4. Implement a Successful Project

After all your hard work planning and recruiting volunteers, it’s time to implement your project. Some things to consider:

- Communication: a few days before the project, it’s a good idea to send a reminder email to volunteers and reiterate the logistics including date/time/duration, dress code, parking, food/meals provided, and who to contact if they have questions or need to cancel.

- Sign-in Sheet: make sure you have volunteers sign-in so you have an accurate head count.

- Photo Release: if you’re going to take pictures, you’ll need to have volunteers sign a photo release, especially if they are youth.

- Start and end on time!

- Brief orientation: Plan for 5-10 minutes at the start of the project to share the history, goals, and mission of the project and to give any necessary training/safety briefing. You may also want to give a tour, if appropriate, and introduce key project leaders.

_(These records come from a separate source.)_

Simulation summary

Q: What does Boltzmann transport with scattering in proportion to the density of states (r2SCAN's bands fitted to HSE06's, with spin-orbit coupling) give for BaTe2 (I4/mmm, no. 139) (temperature: 600, bands: hse06, doping: 20)?
A: The Seebeck coefficient at 600 K and an electron concentration of 10²⁰ cm⁻³ with a scattering rate proportional to the density of states is -173 μV K⁻¹ and the Seebeck coefficient α at 600 K for 10²⁰ cm⁻³ hole doping with relaxation time τ ∝ 1/DOS is 125 μV K⁻¹.

Task: estimate the Boltzmann transport with scattering in proportion to the density of states (r2SCAN's bands fitted to HSE06's, with spin-orbit coupling) result for Bi4Ba3 (Fdd2, no. 43) (temperature: 600, bands: hse06, doping: 20).
Answer: Seebeck coefficient at 600 K and an electron concentration of 10²⁰ cm⁻³ with a scattering rate proportional to the density of states -30 μV K⁻¹ and Seebeck coefficient α at 600 K for 10²⁰ cm⁻³ hole doping with relaxation time τ ∝ 1/DOS 56 μV K⁻¹

Task: estimate the Boltzmann transport with scattering in proportion to the density of states (r2SCAN's bands fitted to HSE06's, with spin-orbit coupling) result for WScB4 (P2/m, no. 10) (temperature: 600, bands: hse06, doping: 20).
Answer: Seebeck coefficient at 600 K and an electron concentration of 10²⁰ cm⁻³ with a scattering rate proportional to the density of states -70 μV K⁻¹ and Seebeck coefficient α at 600 K for 10²⁰ cm⁻³ hole doping with relaxation time τ ∝ 1/DOS -38 μV K⁻¹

Computed values

* Al2 In1 La1 Si1 (I4mm): DFT (PBEsol) energy of formation -0.32 eV per atom
* Pd1 Pt1 Sr2 (Fm-3m): DFT (PBEsol) energy of formation -0.57 eV per atom
* Ta2AgCu (P4mm): DFT (PBEsol) energy of formation 0.22 eV per atom
* Br4 Ga1 Hg1 (P-1): r²SCAN+D3(BJ) energy of formation -1.00 eV per atom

First-principles data

According to RPBE, a Si2 Ti1(010) slab [Immm, #71] (5.1 Å film) has a density of states at the Fermi energy of 0.840 states/eV per atom. At the vdW-DF2 level, a Lu1 S1(10-10) slab [P6_3/mmc, #194] (12.5 Å film) shows a density of states at the Fermi energy of 0.773 states/eV per atom. At the DFT (PBEsol) level, a monoclinic Co3Se4(001) slab (10.6 Å film) shows a density of states at the Fermi energy of 0.875 states/eV per atom, a spin polarization around the Fermi energy of 5.78 % and a maximum local spin moment of 0.267 μ_B. According to revPBE, a two-dimensional (2D) nanosheet of C3 Ge1 Si1 Sn3 [P3m1, #156] (2 layers) has a density of states at the Fermi energy of 0.196 states/eV per atom. At the DFT (PBEsol) level, a fcc Fe(001) slab [Fm-3m, #225] (7.0 Å film) (remark: not the ground state) shows a density of states at the Fermi energy of 0.967 states/eV per atom, a spin polarization around the Fermi energy of -30.52 % and a maximum local spin moment of 2.707 μ_B. According to DFT (LDA), a Co2 Ru1(0001) slab [P-3m1, #164] (18.3 Å film) (remark: not the ground state) has a density of states at the Fermi energy of 1.526 states/eV per atom, a spin polarization around the Fermi energy of -20.18 % and a maximum local spin moment of 1.321 μ_B. According to DFT (PBE), the (10-10) surface of LiAg3 [P63/mmc] (9.8 Å film) (remark: doubtful) has a density of states at the Fermi energy of 0.316 states/eV per atom. According to MS2, Co2 Mn1 [P-3m1, #164] has a density of states at the Fermi energy of 1.366 states/eV per atom and a Fermi velocity averaged over the Fermi surface of 3.288 10⁵ m/s. At the DFT (PBEsol) level, a Ca1 Hf1 Si2(010) slab [Amm2, #38] (6.0 Å film) shows a density of states at the Fermi energy of 0.828 states/eV per atom. At the DFT (PBEsol) level, an Ag2 Ru1(111) slab [Fm-3m, #225] (3.6 Å film) shows a density of states at the Fermi energy of 0.863 states/eV per atom, a spin polarization around the Fermi energy of -78.68 % and a maximum local spin moment of 1.812 μ_B. At the DFT (LDA) level, a film, in (111) orientation, of Co (about 10 Å thick, with Fe for the outermost Co) shows a density of states at the Fermi energy of 1.370 states/eV per atom, a spin polarization around the Fermi energy of -38.02 % and a maximum local spin moment of 2.072 μ_B. At the optB88-vdW level, a film, in (11-20) orientation, of C2 Nb1 Si1 (about 8 Å thick, with W for the outermost Nb) shows a density of states at the Fermi energy of 0.364 states/eV per atom.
Computed values

Task: estimate the GGA-PBE result for a CsLaRu4P4(001) slab (space group P4/mmm, tetragonal).
Answer: surface energy per unit area 0.27 J/m2

Q: What does r²SCAN give for a Ca6GaAsO2(211) slab (space group Fm-3m, cubic)?
A: The surface energy per unit area is 0.90 J/m2.

Q: What does r2SCAN+rVV10 give for the (001) surface of RbRh2P2 (space group I4/mmm)?
A: The surface energy per unit area is 0.52 J/m2.

Task: estimate the r²SCAN result for the (0001) surface of CsBa2PtAg5 (space group P-6m2).
Answer: surface energy per unit area 0.32 J/m2

Q: What does GGA-PBE give for the (11-21) surface of Ba2Ca9Sb6 (space group P-31m)?
A: The surface energy per unit area is 0.49 J/m2.

Q: What does r²SCAN give for the (102) surface of CaRh2P2 (space group I4/mmm)?
A: The surface energy per unit area is 0.93 J/m2.

Task: estimate the r²SCAN result for a PtZn(110) slab (space group Pm-3m, cubic).
Answer: surface energy per unit area 1.28 J/m2

Q: What does r²SCAN give for a Pt3P2(11-20) slab (space group P6/mmm, hexagonal)?
A: The surface energy per unit area is 0.07 J/m2.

| Ag<sub>3</sub>VO<sub>4</sub> (silver vanadium oxide) | C2/c, #15 | p-type transport | r2SCAN with spin–orbit coupling | The undoped crystal's own electrons and holes change the coefficient by 10 μV/K or more up to 10¹⁸ per cm³ at 900 K, and the second set's often at heavier doping and lower temperature too. Those values hang on the gap, and on giving electrons and holes the same relaxation time. r2SCAN usually makes a gap too narrow. HSE06 gives these bands a gap of 2.03 eV | Seebeck coefficient at 600 K and a carrier concentration of 1e+18 cm⁻³ 706 uV/K; Seebeck coefficient at 600 K and a carrier concentration of 1e+19 cm⁻³ 508 uV/K; Seebeck coefficient at 600 K and a carrier concentration of 1e+20 cm⁻³ 312 uV/K; Seebeck coefficient at 600 K and a carrier concentration of 1e+21 cm⁻³ 128 uV/K |
| GaS (gallium sulfide) | R-3m, #166 | negative charge carriers (e⁻) | r2SCAN with spin–orbit coupling | - | Seebeck coefficient at 600 K and a carrier concentration of 1e+18 cm⁻³ -654 uV/K; Seebeck coefficient at 600 K and a carrier concentration of 1e+19 cm⁻³ -456 uV/K; Seebeck coefficient at 600 K and a carrier concentration of 1e+20 cm⁻³ -263 uV/K; Seebeck coefficient at 600 K and a carrier concentration of 1e+21 cm⁻³ -101 uV/K |
| Lu<sub>2</sub>Si<sub>2</sub>O<sub>7</sub> | P4<sub>3</sub>2<sub>1</sub>2, #96 | negative charge carriers (e⁻) | r2SCAN with spin–orbit coupling | - | Seebeck coefficient at 600 K and a carrier concentration of 1e+18 cm⁻³ -491 uV/K; Seebeck coefficient at 600 K and a carrier concentration of 1e+19 cm⁻³ -296 uV/K; Seebeck coefficient at 600 K and a carrier concentration of 1e+20 cm⁻³ -123 uV/K; Seebeck coefficient at 600 K and a carrier concentration of 1e+21 cm⁻³ -41 uV/K |
| Li<sub>8</sub>CeO<sub>6</sub> (lithium cerium oxide) | R-3, #148 | p-type transport | r2SCAN with spin–orbit coupling | - | Seebeck coefficient at 600 K and a carrier concentration of 1e+18 cm⁻³ 809 uV/K; Seebeck coefficient at 600 K and a carrier concentration of 1e+19 cm⁻³ 611 uV/K; Seebeck coefficient at 600 K and a carrier concentration of 1e+20 cm⁻³ 412 uV/K; Seebeck coefficient at 600 K and a carrier concentration of 1e+21 cm⁻³ 214 uV/K |
| ScInSe<sub>2</sub> (scandium indium selenide) | R-3m, #166 | p-type transport | r2SCAN with spin–orbit coupling | The undoped crystal's own electrons and holes change the coefficient by 10 μV/K or more up to 10¹⁹ per cm³ at 600 K and up to 10¹⁹ at 900 K, and the second set's often at heavier doping and lower temperature too. Those values hang on the gap, and on giving electrons and holes the same relaxation time. r2SCAN usually makes a gap too narrow. HSE06 gives these bands a gap of 0.44 eV | Seebeck coefficient at 600 K and a carrier concentration of 1e+18 cm⁻³ 135 uV/K; Seebeck coefficient at 600 K and a carrier concentration of 1e+19 cm⁻³ 175 uV/K; Seebeck coefficient at 600 K and a carrier concentration of 1e+20 cm⁻³ 74 uV/K |
| MgS2O6F2 | P-3 | electrons | r2SCAN with spin–orbit coupling | - | Seebeck coefficient at 600 K and a carrier concentration of 1e+18 cm⁻³ -518 uV/K; Seebeck coefficient at 600 K and a carrier concentration of 1e+19 cm⁻³ -322 uV/K; Seebeck coefficient at 600 K and a carrier concentration of 1e+20 cm⁻³ -142 uV/K |
| BaMgH<sub>4</sub> (barium magnesium hydride) | Cmcm, #63 | p-type transport | r2SCAN with spin–orbit coupling | - | Seebeck coefficient at 600 K and a carrier concentration of 1e+18 cm⁻³ 519 uV/K; Seebeck coefficient at 600 K and a carrier concentration of 1e+19 cm⁻³ 323 uV/K; Seebeck coefficient at 600 K and a carrier concentration of 1e+20 cm⁻³ 145 uV/K; Seebeck coefficient at 600 K and a carrier concentration of 1e+21 cm⁻³ 45 uV/K |

First-principles data

We ran N12 on CrPt<sub>7</sub> (I4/mmm, no. 139) (uniaxial strain ε = -3% along [001]) and found that its electronic density of states near the Fermi level (within about 0.2 eV) is 1.393 states/eV per atom, its spin polarization near E<sub>F</sub> is 35.26 % and its maximum site-projected spin moment is 2.404 Bohr magnetons.
When SbGaSe<sub>2</sub>Te (R3m, no. 160) is calculated with rev-vdW-DF2 (remark: doubtful: the average over energy may be far from the value at the Fermi level itself, and can even change the other way), the electronic density of states near the Fermi level (within about 0.2 eV) is 0.327 states/eV per atom.
When Fe<sub>2</sub>Pd<sub>3</sub>Ni<sub>3</sub> (Pmmm, no. 47) is calculated with DFT (LDA), the electronic density of states near the Fermi level (within about 0.2 eV) is 0.819 states/eV per atom, the spin polarization near E<sub>F</sub> is -61.84 % and the maximum site-projected spin moment is 3.087 Bohr magnetons.
When In<sub>3</sub>N<sub>2</sub>As (I4/mmm, no. 139) is calculated with DFT-r2SCAN, the electronic density of states near the Fermi level (within about 0.2 eV) is 0.245 states/eV per atom.
When D019 WCo3 (P63/mmc) (-1.2% biaxial strain in the (0001) plane) is calculated with DFT-r2SCAN, the electronic density of states near the Fermi level (within about 0.2 eV) is 0.576 states/eV per atom, the spin polarization near E<sub>F</sub> is 15.74 % and the maximum site-projected spin moment is 0.750 Bohr magnetons.
We ran DFT-r2SCAN on Sb2RuFeO6 (Cm) (-4.5% uniaxial strain along [100]) and found that its electronic density of states near the Fermi level (within about 0.2 eV) is 0.303 states/eV per atom, its spin polarization near E<sub>F</sub> is -99.81 %, its maximum site-projected spin moment is 4.048 Bohr magnetons, its energy relative to the unstrained structure is 9.036 meV atom⁻¹ and its uniaxial stress (tension positive) is -4.620 GPa.
When RuPt (Pm-3m, no. 221) (with the lattice vectors of RuAl) is calculated with optB88-vdW, the electronic density of states near the Fermi level (within about 0.2 eV) is 1.257 states/eV per atom, the avg. Fermi velocity v<sub>F</sub> is 4.435 10⁵ m/s, the c<sub>11</sub> is 266.1 GPa, the c<sub>12</sub> is 488.5 GPa and the c<sub>44</sub> is 255.0 GPa.
When B2 NiTi (Pm-3m) is calculated with WC, the electronic density of states near the Fermi level (within about 0.2 eV) is 1.353 states/eV per atom and the avg. Fermi velocity v<sub>F</sub> is 3.475 10⁵ m/s.
We ran HSE03 on MnFe3Co2Pt4 (Pmm2) and found that its electronic density of states near the Fermi level (within about 0.2 eV) is 0.316 states/eV per atom, its spin polarization near E<sub>F</sub> is -35.51 % and its maximum site-projected spin moment is 3.902 Bohr magnetons.
When Au<sub>4</sub>Bi<sub>3</sub>Sb (I4/mmm, no. 139) is calculated with DFT-r2SCAN, the electronic density of states near the Fermi level (within about 0.2 eV) is 0.480 states/eV per atom.
We ran DFT-HSE06 on CdGe<sub>3</sub>C<sub>2</sub> (P3m1, no. 156) and found that its electronic density of states near the Fermi level (within about 0.2 eV) is 0.210 states/eV per atom.
When CuBi (Pmma) (-1% biaxial strain in the (001) plane) is calculated with rev-vdW-DF2 (remark: doubtful), the electronic density of states near the Fermi level (within about 0.2 eV) is 0.341 states/eV per atom.
When NbAu2 (P6/mmm) (-3% biaxial strain in the (11-20) plane) is calculated with DFT-r2SCAN, the electronic density of states near the Fermi level (within about 0.2 eV) is 0.287 states/eV per atom, the energy relative to the unstrained structure is 40.33 meV atom⁻¹ and the avg. in-plane stress (+ = tension) is -13.43 GPa.
When Ba<sub>2</sub>Ag<sub>4</sub>In<sub>3</sub>Ga (P-4m2, no. 115) is calculated with DFT-PBEsol (remark: doubtful), the electronic density of states near the Fermi level (within about 0.2 eV) is 0.676 states/eV per atom.
We ran DFT-PBEsol on Nb<sub>2</sub>Fe<sub>3</sub>Pt<sub>3</sub> (Pmmm, no. 47) and found that its electronic density of states near the Fermi level (within about 0.2 eV) is 0.646 states/eV per atom, its spin polarization near E<sub>F</sub> is -56.34 % and its maximum site-projected spin moment is 2.249 Bohr magnetons.
When ZrFe2 (Fd-3m) is measured, the ordered moment is 1.56 μB (MgCu2 type, for Fe). We ran r²SCAN+rVV10 on cubic Laves phase ZrFe<sub>2</sub> and found that its electronic density of states near the Fermi level (within about 0.2 eV) is 0.535 states/eV per atom, its spin polarization near E<sub>F</sub> is 0.56 % and its maximum site-projected spin moment is 2.250 Bohr magnetons.
When Pd<sub>3</sub>TeSe<sub>5</sub> (R3, no. 146) is calculated with rev-vdW-DF2, the electronic density of states near the Fermi level (within about 0.2 eV) is 0.451 states/eV per atom.
When Au<sub>3</sub>Cu<sub>7</sub> (C2/m, no. 12) (+2.4% uniaxial deformation along [100], cell otherwise fixed) is calculated with DFT-HSE06, the electronic density of states near the Fermi level (within about 0.2 eV) is 0.223 states/eV per atom.
When MnPtNi<sub>4</sub> (Cmmm, no. 65) is calculated with DFT-HSE06, the electronic density of states near the Fermi level (within about 0.2 eV) is 0.286 states/eV per atom, the spin polarization near E<sub>F</sub> is -27.86 % and the maximum site-projected spin moment is 4.170 Bohr magnetons.
We ran MVS on AlB2-type TaB<sub>2</sub> (P6/mmm, no. 191) (uniaxial strain ε = -1% along [0001]) and found that its electronic density of states near the Fermi level (within about 0.2 eV) is 0.342 states/eV per atom and its avg. Fermi velocity v<sub>F</sub> is 8.571 10⁵ m/s.
We ran WC on Pt<sub>3</sub>S<sub>3</sub>TeSe<sub>2</sub> (Cm, no. 8) (+1.6% (001) biaxial strain, out-of-plane dimension fixed) and found that its electronic density of states near the Fermi level (within about 0.2 eV) is 0.159 states/eV per atom.
We ran r²SCAN+SOC on LaSr<sub>3</sub>Pd (I4mm, no. 107) (remark: doubtful: the average over energy may be far from the value at the Fermi level itself, and can even change the other way) and found that its electronic density of states near the Fermi level (within about 0.2 eV) is 0.986 states/eV per atom.
When VP<sub>4</sub> (C2/c, no. 15) is calculated with DFT-r2SCAN, the electronic density of states near the Fermi level (within about 0.2 eV) is 0.454 states/eV per atom.
When Cr<sub>2</sub>PdB<sub>2</sub> (Immm, no. 71) is calculated with r²SCAN-L (remark: not the ground state; doubtful), the electronic density of states near the Fermi level (within about 0.2 eV) is 0.673 states/eV per atom.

- Keep volunteers engaged the entire time.

- Communicate Impact: leave 5-10 minutes at the end of the project to thank volunteers and communicate the impact they made. Do your best to quantify the impact (# meals served, # trash bags filled, # boxes packed, etc.). This will send your volunteers off on a very positive note.

- Thank your volunteers for their time!

5. Follow Up with Volunteers

Send an email or make a positing on social media (with pictures, of course) thanking your volunteers and sharing their impact. This is also a great opportunity to share additional opportunities to get involved. Periodically communicate with the volunteers to keep them engaged with your work and be sure to let them know the next time you have a volunteer opportunity.

If done right, volunteer projects can help you to have an immediate impact on your community and build relationships with supporters and volunteers. Happy planning!